Description
Please make sure that this is a bug. As per our GitHub Policy, we only address code/doc bugs, performance issues, feature requests and build/installation issues on GitHub. tag:bug_template
System information
- Have I written custom code (as opposed to using a stock example script provided in TensorFlow):
- OS Platform and Distribution (e.g., Linux Ubuntu 16.04 x86_64): Linux x86_64 in a Docker cointainer
- TensorFlow installed from (source or binary):
- TensorFlow version (use command below): 1.0.0-RC.2
- Java version (i.e., the output of
java -version
): openjdk version "21.0.4" - Java command line flags (e.g., GC parameters):
- Python version (if transferring a model trained in Python): 3.9
- Bazel version (if compiling from source):
- GCC/Compiler version (if compiling from source):
- CUDA/cuDNN version:
- GPU model and memory:
Describe the current behavior
I am using TensorFlow in a Spring Boot application, which exposes an endpoint for NER processing. The TensorFlow model is trained in Python and loaded into the Java application for inference.
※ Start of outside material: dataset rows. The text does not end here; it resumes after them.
Calculations on a vacancy–Al defect pair (Va$_{\mathrm{Si}}$–Al$_{\mathrm{Si}}$) in Si (charge 0, spin 1/2, about C2h symmetry, nucleus: Si with 4 Si at 2.36 to 2.39 Å, 4.0 Å from the atom with the most spin, mean of 2 alike) with PBEsol on HSE06 geometries (remark: sensitive to the k-mesh) yield a net spin on the atom (in its Voronoi cell) of 0.011 electrons.
With PBEsol on HSE06 geometries, we obtain for B on Ge's site next to interstitial H in zinc-blende SiGe in F-43m (an ordered alloy, charge -1, spin 1/2, about C3v symmetry, nucleus: Ge with 4 Si at 2.40 to 2.41 Å, 5.87 Å from the atom with the most spin, mean of 3 alike) (remark: this charge is never the stable one; probably depends on the cell's size) a net spin on the atom (in its Voronoi cell) of 0.014 electrons.
With PBEsol on HSE06 geometries, we obtain for a Ti-for-Ga substitution (Ti$_{\mathrm{Ga}}$) in GaN (charge 0, spin 1/2, about Cs symmetry, nucleus: Ti with 4 N at 1.99 to 2.04 Å, part of the defect and with the most spin) a net spin on the atom (in its Voronoi cell) of 0.621 electrons.
With PBEsol on HSE06 geometries, we obtain for a vacancy–vacancy defect pair (Va$_{\mathrm{Ga}}$–Va$_{\mathrm{As}}$) in GaAs (charge +1, spin 1/2, about Cs symmetry, nucleus: Ga with 4 As at 2.41 to 2.51 Å, 4.6 Å from the atom with the most spin, mean of 2 alike) (remark: sensitive to the k-mesh) a net spin on the atom (in its Voronoi cell) of 0.001 electrons.
With DD-PBE0 on HSE06 geometries, we obtain for a H interstitial (H$_{\mathrm{i}}$) in baddeleyite-type HfO$_2$ (charge 0, spin 1/2, about C1 symmetry, nucleus: Hf with 7 O at 2.05 to 2.26 Å and 1 H at 2.13 Å, 2.13 Å from the atom with the most spin) (remark: this charge is never the stable one) a net spin on the atom (in its Voronoi cell) of 0.049 electrons.
With PBEsol on HSE06 geometries, we obtain for a H–C defect pair (H$_{\mathrm{i}}$–C$_{\mathrm{N}}$) in sinoite (Si$_2$N$_2$O) (charge -1, spin 1/2, about C1 symmetry, nucleus: Si with 1 O at 1.63 Å, 2 N at 1.73 to 1.75 Å and 1 C at 1.77 Å, 2.65 Å from the atom with the most spin) (remark: this charge is never the stable one) a net spin on the atom (in its Voronoi cell) of 0.029 electrons.
With r2SCAN on HSE06 geometries, we obtain for O on C's site next to P on Si's site in 4H-SiC in P63mc (4H polytype, charge +2, spin 1/2, on the hexagonal site of C and the quasi-cubic site of Si, about Cs symmetry, nucleus: Si with 4 C at 1.87 to 1.91 Å, 2.91 Å from the atom with the most spin) a net spin on the atom (in its Voronoi cell) of 0.026 electrons.
Calculations on a N–C defect pair (N$_{\mathrm{O}}$–C$_{\mathrm{O}}$) in α-quartz SiO$_2$ in P3$_2$21 (charge 0, spin 1/2, about C1 symmetry, nucleus: Si with 3 O at 1.62 to 1.64 Å and 1 C at 1.86 Å, 1.86 Å from the atom with the most spin) with r2SCAN on HSE06 geometries yield a net spin on the atom (in its Voronoi cell) of 0.017 electrons.
With DD-PBE0 on HSE06 geometries, we obtain for a Sn-for-Si substitution (Sn$_{\mathrm{Si}}$) in β-Si$_3$N$_4$ (charge -1, spin 1/2, about Cs symmetry, nucleus: Si with 4 N at 1.71 to 1.73 Å, 5.88 Å from the atom with the most spin, mean of 2 alike) (remark: this charge is never the stable one) a net spin on the atom (in its Voronoi cell) of 0.002 electrons.
Calculations on interstitial H next to interstitial H in HfZrO4 in Pc (polar orthorhombic phase, Hf and Zr in alternate (001) planes, charge -1, spin 1/2, about C1 symmetry, nucleus: Hf with 7 O at 2.06 to 2.24 Å, 6.36 Å from the atom with the most spin, mean of 2 alike) with DD-PBE0 on HSE06 geometries (remark: this charge is never the stable one) yield a net spin on the atom (in its Voronoi cell) of 0.008 electrons.
Calculations on interstitial P in zinc-blende GaP in F-43m (charge 0, spin 1/2, about Cs symmetry, nucleus: Ga with 4 P at 2.24 to 2.40 Å, 2.24 Å from the atom with the most spin) with r2SCAN on HSE06 geometries yield a net spin on the atom (in its Voronoi cell) of 0.007 electrons.
Calculations on a Ru-for-Zn substitution (Ru$_{\mathrm{Zn}}$) in ZnO (charge +3, spin 1/2, about Cs symmetry, nucleus: Ru with 5 O at 1.77 to 2.08 Å, part of the defect and with the most spin) with r2SCAN on HSE06 geometries yield a net spin on the atom (in its Voronoi cell) of 0.674 electrons.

To optimize performance, I initialize the TensorFlow session once during application startup using a @PostConstruct method and store it in a private field:
private Session session;
@PostConstruct
private void initialize() throws IOException {
byte[] bytes = Files.readAllBytes(Paths.get("/path/to/model/"));
Graph graph = new Graph();
graph.importGraphDef(GraphDef.parseFrom(bytes), "PREFIX");
session = new Session(graph);
}
The session is reused in a public method for running predictions:
public Result predict(String input) {
try (Tensor textTensor = Tensor.of(TINT32.class, ...);
Result result = session.runner()
.feed("otherOperationName", textTensor)
.fetch("operationName")
.run()) {
// Process the result here
}
}
During performance testing, I monitored the heap memory and found no significant issues. However, when the application runs in a Docker container, it crashes after a while, regardless of the memory allocated to the container (even with 120GB of memory). The following warning appears in the logs before the crash:
W external/local_tsl//framework/cpu_allocator_impl.cc:83] Allocation of 34891293 exceeds 10% of free system memory.
Is it possible that the memory leak is caused by the session being stored in a private field and never explicitly closed, even though all tensors and intermediate results are properly managed (closed) in the predict method?
Describe the expected behavior
The application should not exhibit memory leaks or crashes when deployed in a Docker container, regardless of memory allocation.